Daily Archives: November 15, 2012

fry

The streams of word country are sizzling with fry. Freyja has worked her magic, that goddess of love, beauty, and fertility, and will be back for her portfolios of war and death later. Now Frigg has bestowed motherhood on the waters (no naughty jokes about Frigging, please). The inchoate caviar has dehisced into a whitewater of whitebait. The Old Norse seed fræ has become first those eggs and now the young fish, the myriad glittering flutterings swarming the riffles and rills: the fry, stirring.

Oh, how they coruscate in the sun filtered through the water. You can see the flip of the fins in the f and the flick of the tail in the y; you can feel in your mouth the urge to fly, the recoil and wide hurl and return to the original liquid and glide, [fraɪ]. Yes: it is your tongue, the fry. Your native tongue, ever swimming in the stream of your mouth, ever longing to fly free, ever spawning.

And diving deep, deep sometimes. That vocal slouch, the low final growl, “creaky phonation,” vocal fry, something more common than we notice but lately often associated with young women, sounding like a rehearsal for senescence, the recollection of Freyja.

But words and tongues last variously long. Some fry early in the sun. Some get burned out, try and try until they’re fried. Some are elected for electrocution and fry: the char in the chair of elocution. Some are a flash in the pan, fish flesh in the pan, our native tongue battered and twinned with its forever frenemy: French fries too. The Old Norse word meets its Latin doppelganger, scion of frigere, and fry fry. Is it even Steven?

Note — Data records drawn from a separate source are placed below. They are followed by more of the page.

Nb2SnLi2O8 (space group P-1, no. 2); ML-r2SCAN meta-GGA; r2SCAN gap without the coupling: 3.94 eV
HgSnRb6Se4S (space group P6_3mc, no. 186); ML-r2SCAN+rVV10 and r2SCAN; mean longitudinal polar phonon: 16.4 meV
Fe5Ti5Si7 (space group Fmmm, no. 69); ML-r2SCAN meta-GGA; daylight through a 10 nm film: 23.0 %
C10H8N14O10 (space group C2/m); ML-r2SCAN+rVV10 shifted to the HSE06 gap; efficiency of an ideal solar cell 0.5 μm thick by direct absorption: 5.4 %
Fe4Al2Na4Rb2Sb6O21 (space group P-1, no. 2); ML-r2SCAN with spin–orbit coupling; valence spin splitting: 0.00 meV
MgNiBa2O4 (space group P4/mmm, no. 123); ML-r2SCAN shifted to the HSE06 gap; onset of direct absorption at 1 per μm: 3.25 eV
OsBaBr6 (space group Pmma, no. 51), temperature: 300 K; ML-r2SCAN+rVV10; lattice thermal conductivity in 100 nm grains: 0.54 W/(m K)
Y5Nb10TeS12 (space group Immm); ML-r2SCAN meta-GGA; interband ε2 (3 eV): 11.8
Mg4AgGeSi2 (space group P-6m2); ML-r2SCAN meta-GGA; rms Fermi velocity: 8.8 ×10⁵ m/s
AgCaPO4 (space group I-4, no. 82); ML-r2SCAN shifted to the HSE06 gap; refractive index at 589 nm (across c): 1.66
Y2O2(SO4) (space group I-42m), at 300 K; ML-r2SCAN meta-GGA; frequency below which heat is carried (90%): 267 cm-1
Y3InAs4 (space group R3, no. 146); ML-r2SCAN meta-GGA; Young's modulus: 105 GPa
InMn3 (space group Pmmn, no. 59); ML-r2SCAN meta-GGA; Young's modulus: 105 GPa
Ta2Zn4O9 (space group P-1, no. 2); ML-HSE06 hybrid DFT; predicted band gap with spin-orbit coupling: 4.75 eV
HfAgLiCl6 (space group P-31c, no. 163); ML-r2SCAN meta-GGA; cohesive energy with spin-orbit coupling: 3.81 eV/atom
BaFrSeBr (space group R-3m, no. 166); ML-r2SCAN+rVV10 shifted to the HSE06 gap; refractive index at 589 nm (across c): 1.96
ML estimates for materials that may not exist (not simulated directly):

ML-r²SCAN run on RhSi on ZnSe(001) finished: interfacial energy σ = 1.62 J/m^2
# Values estimated by a neural network for possibly hypothetical materials

| Crystal | Theory | Remark | Formation energy [eV per atom] |
|---|---|---|---|
| (SiO₂)₀.₈₄₄(Al₂O₃)₀.₀₉₂(Y₂O₃)₀.₀₆₄ glass | ML-DFT (r2SCAN) | a learned potential made the glass | -3.03 |
| Cu₂₅Ge₁₀Se₆₅ glass | ML-r²SCAN+D3 | a learned potential made the glass | -0.29 |
| amorphous Al63Si37 oxynitride with 40% N | ML-DFT (r2SCAN) | a learned potential made the glass | -2.23 |
| Ge₁₄As₂₈S₅₈ glass | ML-r²SCAN+D3 | a learned potential made the glass | -0.15 |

It’s even Stephen – Stephen Fry. The British wit of eternally youthful mind loves to let the fry free on the river of his tongue. When he expatiates on language – a celebration of the spangling brook of lexis and syntax and a condemnation of those who would dam it and damn its fly fishers – the stream of his consciousness enjoins and enfranchises us all to become what I would call streamkeepers of the language, protecting against those who would poison the discourse, fostering its fecundity, mothering its multiplicity.

Fry is free. Literally: the family name Fry is related to its German homophone frei, “free”. Fry is free, and the fry are free, and as they are free to leap to a fry height we are free to sauté in the fry pan, to catch and taste and enjoy our Freiheit, our freedom. It is love, beauty, and fertility; it is seed, caviar, and it is the million young; it is the ways of ending and cooking and the side dishes; it is firm definition finding itself friable and soon frittered; it is the war of words and the death of tongues. As you shiver in the river you sit with Shiva. But all is fervid and free in the cycle of change, this incessant gallimaufry.